Balch ultimately opted not to pursue his appeal to the Parks, Recreation and Arts Commission because, he said, Commissioners didn’t seem interested in his position and he didn’t want to delay successful applicants from getting their Measure P money. Delays happened anyway, in part, because the Fresno Arts Council did not initially provide the Commission with all the necessary information on grantees required by its contract with the city to run the grants program. July 1 was the first target date for grantees to receive money but that’s now been pushed back to Sept. 1.



dkzody
Fresno’s administrative elements do not work well together and the whole city suffers because of poor leadership cooperation.
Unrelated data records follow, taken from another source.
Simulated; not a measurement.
{"formula": "Al2SiO5", "space_group": "Pnma", "property": "Raman spectrum", "method": {"name": "harmonic modes at Γ, from force constants, Born charges and Raman tensors by perturbation theory in r²SCAN, with Placzek's formula for a powder's areas at 532 nm and 300 K, off resonance", "program": "The DFT code, with our own scripts for the modes, their symmetries and their areas", "known_error": "In our tests on 40 insulators, half of 110 measured Raman lines were met within 1.4%, and nine in ten within 7%; the line of largest area was the one that is measured strongest in 8 of 10 crystals (whose spectra we took from memory), and no efficiency was set against a measured one."}, "notes": ["Strongest means of largest area. Widths aren't calculated, and a narrow line may stand taller.", "Only a few kinds of bond are examined in naming a mode's motion, so it may also stretch others.", "The remaining notes are on the crystal's structure and ground state.", "The gap in r²SCAN is typically 20 to 30% too narrow, by our tests."], "caution": "Some of these results are doubtful; see the notes after them.", "values": {"lines_allowed_by_symmetry": 42, "strongest_line_cm-1": 962, "strongest_line_percent_of_area": 17, "strongest_line_efficiency_1e-9_per_cm_per_sr": 6.4, "total_efficiency_1e-9_per_cm_per_sr": 39, "lines": [{"frequency_cm-1": 144, "symmetry": "Ag", "area_percent_of_strongest": 22, "kinetic_energy_and_motion": "O 82%"}, {"frequency_cm-1": 163, "symmetry": "B2g", "area_percent_of_strongest": "<1", "kinetic_energy_and_motion": "O 81%"}, {"frequency_cm-1": 187, "symmetry": "B2g", "area_percent_of_strongest": "<1", "kinetic_energy_and_motion": "O 66%, Si 18%, Al 16%"}, {"frequency_cm-1": 210, "symmetry": "B3g", "area_percent_of_strongest": 2, "kinetic_energy_and_motion": "O 37%, Al 37%, Si 27%"}, {"frequency_cm-1": 217, "symmetry": "B1g", "area_percent_of_strongest": 2, "kinetic_energy_and_motion": "Al 37%, O 35%, Si 28%"}, {"frequency_cm-1": 236, "symmetry": "Ag", "area_percent_of_strongest": 50, "kinetic_energy_and_motion": "O 56%, Si 30%"}, {"frequency_cm-1": 259, "symmetry": "B3g", "area_percent_of_strongest": "<1", "kinetic_energy_and_motion": "O 95%"}, {"frequency_cm-1": 260, "symmetry": "B2g", "area_percent_of_strongest": "<1", "kinetic_energy_and_motion": "O 84%"}, {"frequency_cm-1": 267, "symmetry": "B1g", "area_percent_of_strongest": "<1", "kinetic_energy_and_motion": "O 95%"}, {"frequency_cm-1": 306, "symmetry": "Ag", "area_percent_of_strongest": 34, "kinetic_energy_and_motion": "O 68%, Al 16%, Si 16%"}, {"frequency_cm-1": 312, "symmetry": "Ag", "area_percent_of_strongest": 94, "kinetic_energy_and_motion": "Al 52%, O 45%"}, {"frequency_cm-1": 315, "symmetry": "B2g", "area_percent_of_strongest": 1, "kinetic_energy_and_motion": "O 47%, Al 39%"}, {"frequency_cm-1": 351, "symmetry": "B3g", "area_percent_of_strongest": 2, "kinetic_energy_and_motion": "O 94%"}, {"frequency_cm-1": 363, "symmetry": "Ag", "area_percent_of_strongest": 2, "kinetic_energy_and_motion": "O 91%"}, {"frequency_cm-1": 387, "symmetry": "B1g", "area_percent_of_strongest": 2, "kinetic_energy_and_motion": "O 97%"}, {"frequency_cm-1": 391, "symmetry": "B2g", "area_percent_of_strongest": 7, "kinetic_energy_and_motion": "O 54%, Al 30%, Si 16%"}, {"frequency_cm-1": 408, "symmetry": "Ag", "area_percent_of_strongest": 5, "kinetic_energy_and_motion": "O 71%, Al 26%"}, {"frequency_cm-1": 422, "symmetry": "B2g", "area_percent_of_strongest": 20, "kinetic_energy_and_motion": "O 75%, Al 23%"}, {"frequency_cm-1": 431, "symmetry": "B1g", "area_percent_of_strongest": "<1", "kinetic_energy_and_motion": "O 96%"}, {"frequency_cm-1": 438, "symmetry": "B3g", "area_percent_of_strongest": 3, "kinetic_energy_and_motion": "O 96%"}, {"frequency_cm-1": 453, "symmetry": "B2g", "area_percent_of_strongest": "<1", "kinetic_energy_and_motion": "O 66%, Si 30%"}, {"frequency_cm-1": 455, "symmetry": "Ag", "area_percent_of_strongest": 63, "kinetic_energy_and_motion": "O 75%, Si 23%"}, {"frequency_cm-1": 481, "symmetry": "B3g", "area_percent_of_strongest": 7, "kinetic_energy_and_motion": "O 94%"}, {"frequency_cm-1": 530, "symmetry": "B1g", "area_percent_of_strongest": 2, "kinetic_energy_and_motion": "O 70%, Si 18%"}, {"frequency_cm-1": 596, "symmetry": "Ag", "area_percent_of_strongest": 41, "kinetic_energy_and_motion": "O 42%, Al 29%, Si 28%"}, {"frequency_cm-1": 600, "symmetry": "B1g", "area_percent_of_strongest": 2, "kinetic_energy_and_motion": "O 97%"}, {"frequency_cm-1": 640, "symmetry": "B3g", "area_percent_of_strongest": "<1", "kinetic_energy_and_motion": "O 54%, Al 26%, Si 21%"}, {"frequency_cm-1": 647, "symmetry": "B2g", "area_percent_of_strongest": "<1", "kinetic_energy_and_motion": "O 59%, Si 21%, Al 20%"}, {"frequency_cm-1": 692, "symmetry": "B3g", "area_percent_of_strongest": "<1", "kinetic_energy_and_motion": "O 71%, Al 28%"}, {"frequency_cm-1": 707, "symmetry": "B1g", "area_percent_of_strongest": 11, "kinetic_energy_and_motion": "O 54%, Al 43%"}, {"frequency_cm-1": 714, "symmetry": "Ag", "area_percent_of_strongest": 18, "kinetic_energy_and_motion": "O 57%, Al 29%"}, {"frequency_cm-1": 772, "symmetry": "B2g", "area_percent_of_strongest": "<1", "kinetic_energy_and_motion": "O 73%, Al 21%"}, {"frequency_cm-1": 788, "symmetry": "B2g", "area_percent_of_strongest": "<1", "kinetic_energy_and_motion": "O 75%, Al 18%"}, {"frequency_cm-1": 793, "symmetry": "Ag", "area_percent_of_strongest": 2, "kinetic_energy_and_motion": "O 80%"}, {"frequency_cm-1": 873, "symmetry": "Ag", "area_percent_of_strongest": 45, "kinetic_energy_and_motion": "O 72%, Si 27%; stretches Si–O"}, {"frequency_cm-1": 898, "symmetry": "B3g", "area_percent_of_strongest": 1, "kinetic_energy_and_motion": "O 60%, Si 40%; stretches Si–O"}, {"frequency_cm-1": 906, "symmetry": "B2g", "area_percent_of_strongest": 3, "kinetic_energy_and_motion": "O 76%, Si 18%; stretches Si–O"}, {"frequency_cm-1": 907, "symmetry": "B1g", "area_percent_of_strongest": 28, "kinetic_energy_and_motion": "O 56%, Si 44%; stretches Si–O"}, {"frequency_cm-1": 962, "symmetry": "Ag", "area_percent_of_strongest": 100, "kinetic_energy_and_motion": "O 83%; stretches Si–O"}, {"frequency_cm-1": 1038, "symmetry": "B2g", "area_percent_of_strongest": 7, "kinetic_energy_and_motion": "O 68%, Si 26%; stretches Si–O"}, {"frequency_cm-1": 1133, "symmetry": "Ag", "area_percent_of_strongest": 21, "kinetic_energy_and_motion": "O 77%, Si 20%; stretches Si–O"}, {"frequency_cm-1": 1138, "symmetry": "B2g", "area_percent_of_strongest": 4, "kinetic_energy_and_motion": "O 76%, Si 22%; stretches Si–O"}], "optical_modes_by_where_symmetry_allows_them": {"Raman": "13Ag + 8B1g + 13B2g + 8B3g", "infrared": "15B1u + 10B2u + 15B3u", "neither Raman nor infrared": "11Au"}, "mean_electronic_permittivity": 2.74}, "structure": {"cell": {"a": 7.68, "b": 5.767, "c": 7.499}, "sites": [["Al", "4a", 0, 0, 0], ["Al", "4c", 0.1549, 0.25, 0.3575], ["Si", "4c", 0.3403, 0.25, 0.8464], ["O", "4c", 0.0017, 0.25, 0.5231], ["O", "4c", 0.0665, 0.25, 0.1431], ["O", "4c", 0.4091, 0.25, 0.6399], ["O", "8d", 0.2227, 0.0143, 0.8742]], "relaxed_in": "r²SCAN", "starting_structure": "a measured one from the Crystallography Open Database"}, "ground_state": {"method": "r²SCAN", "program": "dft", "energy_above_hull_meV_per_atom": 0, "magnetic_order": "none"}, "notes_on_the_results": {"notes": ["The line at 312 cm⁻¹ is 94% as strong as the strongest, so a small error could make them change places.", "In the vibration at 962 cm⁻¹, with the largest move of an atom taken as 0.1 Å, the first-order changes of length include −0.01 to +0.13 Å for Si–O (1.58 to 1.65 Å long, and changing most at 1.64) and −0.06 to +0.07 Å for Al–O (1.71 to 1.95 Å long, and changing most at 1.75).", "For the three strongest lines, the sites with at least 15% of the kinetic energy are: O3 (57%) in the Ag line at 962 cm⁻¹; Al2 (52%), O4 (18%) and O3 (17%) in the Ag line at 312 cm⁻¹; O4 (35%), Si (23%) and O3 (17%) in the Ag line at 455 cm⁻¹. An element's sites are numbered in the structure's order.", "A separate calculation of its harmonic spectrum, by frozen waves, found no imaginary mode at its own wavevectors."]}, "run_times": {"this_property": ["r²SCAN DFPT Γ-point phonons, permittivity and Born charges with their ground state (32 atoms, 36 k-points, further k-points of its own for the field's response): 47 s on 16 vCPUs (AMD EPYC).", "r²SCAN DFPT Raman tensors and χ⁽²⁾ with their ground state (32 atoms, 18 k-points, 36-point k-mesh for the density and further k-points of its own for the field's response): 46 s on 16 vCPUs (AMD EPYC).", "Together these used 25 vCPU-minutes."]}}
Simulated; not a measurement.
{"formula": "BiCrSe2", "space_group": "R-3m", "property": "altermagnetism and spin splitting", "method": {"name": "r²SCAN+rVV10", "program": "dft", "known_error": "Its classing of a given order agreed with a second analysis for all 137 antiferromagnets in our tests, so it is as sure as the calculated order and structure."}, "notes": ["These values belong to the calculated collinear order, which may well not be the real one, and another order would have others.", "The values leave out spin–orbit coupling.", "The remaining notes are on the crystal's structure and ground state.", "Without a U, r²SCAN+rVV10 can turn an insulating sulfide or selenide with moments into a metal, as r²SCAN did GaV₄S₈ in our tests, though most such metals had no gap in HSE06 either.", "r²SCAN+rVV10 can give a metal moments that are too large, or that the real one lacks, and can choose the wrong order."], "caution": "The crystal's structure or ground state is in some doubt; see the notes after the results.", "values": {"is_altermagnet": false, "largest_spin_moment_within_a_sphere_μB": 2.85}, "structure": {"cell": {"a": 3.628, "c": 25.661}, "sites": [["Bi", "3a", 0, 0, 0], ["Cr", "3b", 0, 0, 0.5], ["Se", "6c", 0, 0, 0.113]], "relaxed_in": "r²SCAN+rVV10", "starting_structure": "a calculated one from the Alexandria database"}, "ground_state": {"method": "r²SCAN+rVV10", "program": "dft", "energy_above_hull_meV_per_atom": 16, "magnetic_order": "antiferromagnetic", "kind_of_order_is_decided_in_this_method": false}, "notes_on_the_results": {"notes": ["In the calculated order, spins are parallel out to 7.26 Å, and opposed in all of the Cr–Cr pairs at 8.81 Å and in all at 9.52 Å. The real crystal's pattern can be another.", "It isn't an altermagnet, since a translation takes one spin's atoms to the other's, which makes the two spins' bands the same at every k-point. None of the orders that were searched is one.", "The remaining notes are on the crystal's structure and ground state.", "The magnetic order is undecided, since the lowest states are too close to rank with confidence.", "Spin–orbit coupling takes the ground state's density of states at the Fermi level from 0.14 to 0.19 per eV per atom."]}}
single points in VASP on r²SCAN's structures and spins, at each charge within 0.5 eV of the lowest in r²SCAN. HSE06's and rev-vdW-DF2's formation energies haven't been checked against measurements.", "r²SCAN": {"program": "VASP, shifted towards our DFT code", "charge": 2, "energy_eV": 4.43}, "HSE06": {"program": "our DFT code", "charge": 2, "energy_eV": 4.31, "by_charge_with_fermi_level_at_valence_band_top_eV": {"+2": -2.23, "0": 5.88}}, "rev-vdW-DF2": {"program": "VASP, shifted towards our DFT code", "charge": 2, "energy_eV": 4.43}, "agreement": {"on_the_sign": "they agree", "spread_eV": 0.12, "spread_as_percent_of_the_mean_size": 3}}, "explaining_quantities": {"about": "These are for the first supercell, and the charges that came out stable, except those whose energy is only an estimate. Each functional relaxes from the last one's structure, and stops once it's predicted to gain under 8 meV more, so distances may be a few hundredths of an Å off its own minimum, or still the last one's. One k-point can split bonds that should be equal, by as much as 6% for a soft centre in a narrow gap, and so a splitting of that size doesn't show a real distortion. A guest's move off its site may be false too. Of 364 states in cubic crystals that ended on their sites in r²SCAN in two other supercells, one with four k-points, 33 lie over 0.1 Å off in a cell like this one, and three by 0.3 to 0.9 Å. Orbitals are Kohn–Sham ones at the supercell's one k-point, which misses the band edges, and count from that functional's own valence-band top with no correction for the cell's charge, so they aren't transition levels. The nearest atoms needn't all be bonded.", "host_band_edges_on_r²SCAN's_structure_with_the_mean_potentials_aligned": {"r²SCAN": {"valence_band_top_eV": 0.0, "conduction_band_bottom_eV": 5.66}, "HSE06": {"valence_band_top_eV": -0.84, "conduction_band_bottom_eV": 5.7}}, "host_static_permittivity_in_r²SCAN_principal_values": [9.8, 9.8, 9.8], "r²SCAN": {"moments_and_shares": "within VASP's atomic spheres", "nearest_atoms_of_the_replaced_atom_Å": {"O": [2.1, 2.1, 2.1, 2.1, 2.1, 2.1]}, "by_charge": {"+2": {"nearest_atoms_Å": {"O": [1.94, 1.94, 1.94, 1.94, 1.94, 1.94]}, "guest_off_its_site_Å": 0.0, "largest_move_of_a_host_atom_Å": 0.17, "the_cell's_moment_μB": 0, "highest_filled_orbital": {"eV": -0.28, "percent_on_the_guest": 0}, "lowest_empty_orbital": {"eV": 5.13, "percent_on_the_guest": 36}}, "0": {"no_atom_moved_in_this_functional": true, "nearest_atoms_Å": {"O": [2.22, 2.22, 2.22, 2.23, 2.23, 2.23]}, "guest_off_its_site_Å": 0.0, "largest_move_of_a_host_atom_Å": 0.13, "the_cell's_moment_μB": 0, "highest_filled_orbital": {"eV": 2.56, "percent_on_the_guest": 36}, "lowest_empty_orbital": {"eV": 6.44, "percent_on_the_guest": 10}}}}, "HSE06": {"moments_and_shares": "Hirshfeld's and Voronoi's, in our DFT code", "nearest_atoms_of_the_replaced_atom_Å": {"O": [2.1, 2.1, 2.1, 2.1, 2.1, 2.1]}, "by_charge": {"+2": {"nearest_atoms_Å": {"O": [1.93, 1.93, 1.93, 1.93, 1.93, 1.93]}, "guest_off_its_site_Å": 0.01, "largest_move_of_a_host_atom_Å": 0.18, "the_cell's_moment_μB": 0, "highest_filled_orbital": {"eV": -0.29, "percent_on_the_guest": 0}, "lowest_empty_orbital": {"eV": 6.33, "percent_on_the_guest": 20}}, "0": {"no_atom_moved_in_this_functional": true, "nearest_atoms_Å": {"O": [2.22, 2.22, 2.22, 2.23, 2.23, 2.23]}, "guest_off_its_site_Å": 0.0, "largest_move_of_a_host_atom_Å": 0.13, "the_cell's_moment_μB": 0, "highest_filled_orbital": {"eV": 2.82, "percent_on_the_guest": 32}, "lowest_empty_orbital": {"eV": 7.36, "percent_on_the_guest": 5}}}}, "DD-RSH-CAM": {"moments_and_shares": "Hirshfeld's and Voronoi's, in our DFT code", "nearest_atoms_of_the_replaced_atom_Å": {"O": [2.1, 2.1, 2.1, 2.1, 2.1, 2.1]}, "by_charge": {"+2": {"nearest_atoms_Å": {"O": [1.91, 1.91, 1.91, 1.91, 1.91, 1.92]}, "guest_off_its_site_Å": 0.01, "largest_move_of_a_host_atom_Å": 0.19, "the_cell's_moment_μB": 0, "highest_filled_orbital": {"eV": -0.3, "percent_on_the_guest": 0}, "lowest_empty_orbital": {"eV": 8.66, "percent_on_the_guest": 12}}, "0": {"nearest_atoms_Å": {"O": [2.22, 2.22, 2.22, 2.23, 2.23, 2.23]}, "guest_off_its_site_Å": 0.0, "largest_move_of_a_host_atom_Å": 0.13, "the_cell's_moment_μB": 0, "highest_filled_orbital": {"eV": 3.41, "percent_on_the_guest": 34}, "lowest_empty_orbital": {"eV": 9.42, "percent_on_the_guest": 5}}}}}, "structure": {"host": {"relaxed_in": "r²SCAN", "relaxed_by": "our DFT code", "cell": {"a": 4.204}, "sites": [["Mg", "4a", 0, 0, 0], ["O", "4b", 0.5, 0.5, 0.5]], "starting_structure": "a measured one from the Crystallography Open Database"}, "defect_in_r²SCAN": {"supercell_vectors_Å": [[-6.306, 4.204, 6.306], [-6.306, -6.306, 4.204], [6.306, 4.204, 6.306]], "the_16_nearest_atoms_from_the_guest_by_charge_Å": {"+2": [["O", -1.94, 0.0, 0.0], ["O", 0.0, 1.94, 0.0], ["O", 0.0, 0.0, 1.94], ["O", 0.0, 0.0, -1.94], ["O", 1.94, 0.0, 0.0], ["O", 0.0, -1.94, 0.0], ["Mg", 0.0, 2.13, -2.13], ["Mg", -2.13, 0.0, -2.13], ["Mg", 0.0, -2.13, -2.13], ["Mg", -2.13, 2.13, 0.0], ["Mg", 0.0, 2.13, 2.13], ["Mg", -2.13, 0.0, 2.13], ["Mg", 0.0, -2.13, 2.13], ["Mg", -2.13, -2.13, 0.0], ["Mg", 2.14, 2.13, 0.0], ["Mg", 2.14, 0.0, -2.13]], "0": [["O", 0.0, 2.22, 0.0], ["O", -2.22, 0.0, 0.0], ["O", 0.0, 0.0, -2.22], ["O", 0.0, 0.0, 2.23], ["O", 0.0, -2.23, 0.0], ["O", 2.23, 0.0, 0.0], ["Mg", 0.0, 2.12, -2.12], ["Mg", 0.0, 2.11, 2.12], ["Mg", 0.0, -2.12, -2.12], ["Mg", 0.0, -2.12, 2.12], ["Mg", -2.12, 2.12, 0.0], ["Mg", -2.12, 0.0, 2.12], ["Mg", -2.12, 0.0, -2.12], ["Mg", -2.12, -2.12, 0.0], ["Mg", 2.12, 2.12, 0.0], ["Mg", 2.12, 0.0, -2.12]]}}}, "notes": {"on all the methods": ["Charges from +2 to 0 were calculated, in a supercell of 78 atoms whose images lie 9.9 Å apart. There, at one mean-value k-point, away from Γ, VASP relaxed 30 defect structures with PBEsol, and then, with r²SCAN, the best at each charge that the defect held. A relaxation stops, often at its first step in the second functional, once it is predicted to gain under 4 meV more in the first or 8 meV in the second, and that gain is counted. One that runs out of steps may have up to 50 meV left. The size correction (after Kumagai and Oba) uses a static permittivity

…perhaps a class like kindergarten where we are taught to play well with others.
Keith Foster
Elliott Balch is shocked to learn, for the first time in his life, that he’s not going to get everything he wants. The unelected business lobbyist who no regular person in the city has even seen or spoken to and who somehow gets to single-handedly keep making key decisions is finally facing some pushback.
This is the first time I’ve read even a hint of critical coverage for the person powerful enough to kill both the Fulton Mall and Art Hop and decide how Fresno spends its $250m Downtown grant. Please keep up this experiment in journalism where you quote diverse viewpoints rather than just your same group of insider friends over and over.
Keith Seaman
This is a very informative article with details missing from other stories about this unfortunate fracturing of Art Hop. Elliot Balch and the rest of the Downtown Fresno Partnership are to be commended for their commitment to Fresno’s downtown in the face of sometimes formidable obstacles. It’s unfortunate that the nascent Measure P funding process has failed Downtown Fresno, at least for now.
Mando
Whats odd and a total conflict of interest is both Miguel Arias and Mayor Dyer are on the board of the Downtown Fresno Partnership. As well as many other landlords from Downtown steering this split because of their elitist mentality. The owner of the One Putt Broadcasting John Ostlund called the vendors and artist of the now Arthop, Trinket and Tacos sellers which in my opinion as well as many others is just the racist dog whistles and narcissistic behavior that a Good Ole Boy mentality and rhetoric love to use in enuendos.